Website: http://www.christiancfo.com Email:rfullerton@christiancfo.com.

Market Research – Why Screening For Talkative Respondents Doesn’t Work

We recently published a special report titled 25 Common Field Mistakes to Avoid When Conducting Your Qualitative Market Research. In point #12, we suggest that researchers scrap open-ended screening questions that are intended to identify respondents who are outgoing and able to express themselves.

Here is the complete text of point #12:

“If your screener contains open-ended questions that are intended to elicit expressive types of people, drop those questions. Questions like that don’t work, and they needlessly lengthen your screening process. Yes, you do want to exclude respondents who cannot or will not express themselves, but you don’t need an extra question to identify these people. Well-trained recruiters will eliminate them within the first few minutes of screening. If you want further reassurance that your respondents will be outgoing and talkative, over-recruit and include a pre-discussion telephone interview. This would be conducted by the moderator who would then select appropriate respondents.”

Our suggestions elicited a lot of feedback. Some readers agreed with us, others didn’t. One of the most interesting comments we received came from a qualitative fieldwork manager at a major full-service research firm. It went like this: “I disagree with one item in your list about excluding open end questions from screeners. Good recruiters may be able to easily identify articulate respondents, but tired or distracted recruiters may occasionally go on autopilot…I think a little qualitative in a screener is worth the time.”

Do you agree with this reader’s comment? Should you?

What is an articulation question?

Articulation questions measure a respondent’s ability to communicate. Articulation questions also judge respondents’ expected communicativeness in a focus group or interview.

Some synonyms for “communicative” include: outgoing, open, forthcoming, talkative, unrestrained, chatty. So who decides what is communicative? The recruiter? The recruiting supervisor? The client who reads the verbatims on their daily reports? And how much communicativeness is enough? How much is too much?

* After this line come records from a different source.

Relaxed crystal structures

AgAlS2 (Pmc21), relaxed in HSE06:
{"group": "Pmc2_1", "cell": {"a": 3.72, "b": 7.099, "c": 6.49}, "sites": [["Al", "2a", 0, 0.1522, 0], ["Ag", "2b", 0.5, 0.6668, 0.0167], ["S", "2a", 0, 0.1315, 0.348], ["S", "2b", 0.5, 0.6816, 0.4077]]}

AgAlS2 (Pmn21), relaxed in HSE06:
{"group": "Pmn2_1", "cell": {"a": 3.794, "b": 7.275, "c": 6.323}, "sites": [["Al", "2a", 0, 0.9092, 0], ["Ag", "2a", 0, 0.585, 0.5258], ["S", "2a", 0, 0.9319, 0.3736], ["S", "2a", 0, 0.6263, 0.9147]]}

AgAlS2 (Cmmm), relaxed in HSE06:
{"group": "Cmmm", "cell": {"a": 9.334, "b": 10.577, "c": 3.72}, "sites": [["Al", "4g", 0.1614, 0, 0], ["Ag", "4j", 0, 0.3251, 0.5], ["S", "4i", 0, 0.1589, 0], ["S", "4h", 0.302, 0, 0.5]]}

AuAlS2 (I-42d), relaxed in HSE06:
{"group": "I-42d", "cell": {"a": 5.622, "c": 10.575}, "sites": [["Au", "4a", 0, 0, 0], ["Al", "4b", 0, 0, 0.5], ["S", "8d", 0.2895, 0.25, 0.125]]}

AgAlS2 (P-4m2), relaxed in HSE06:
{"group": "P-4m2", "cell": {"a": 3.741, "c": 6.101}, "sites": [["Al", "1a", 0, 0, 0], ["Ag", "1c", 0.5, 0.5, 0.5], ["S", "2g", 0, 0.5, 0.2121]]}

Even the most experienced recruiters can’t determine how outgoing, open, forthcoming, talkative, unrestrained or chatty a respondent will be at a future point. That’s a judgment call recruiters are not qualified to make. But they can be counted on to spot respondents who have…

  • language barriers
  • casual attitudes toward the recruiter, the recruiter’s questions or the research
  • reservations about their ability to attend the research
  • any problems communicating during the screening process

What you must watch for…

Respondents get tired or go on autopilot when screening interviews last too long (10 minutes or longer).

Articulation questions don’t belong at the end of your screener. For some reason, articulation screening is almost always performed at the end of the screening interview. But why is a question that is supposedly so important put at the end of the screener, when the chances for respondents to be tired or distracted are the highest? What are recruiters learning about respondents at this point in the process that they don’t already know?

Articulation questions don’t belong at the front of your screener, either. Well-trained recruiters immediately engage respondents in conversation regarding the details of the research. It is during this prelude to the screening questions that recruiters deal with respondents’ questions and concerns and make an assessment about a respondent’s ability to communicate.

Articulation questions aren’t magic bullets that ensure good focus group participants. These questions simply ask recruiters to use their own biased judgment to decide if a respondent can communicate clearly.

Articulation questions lengthen your screener. Remember this. The longer your screener, the higher your costs.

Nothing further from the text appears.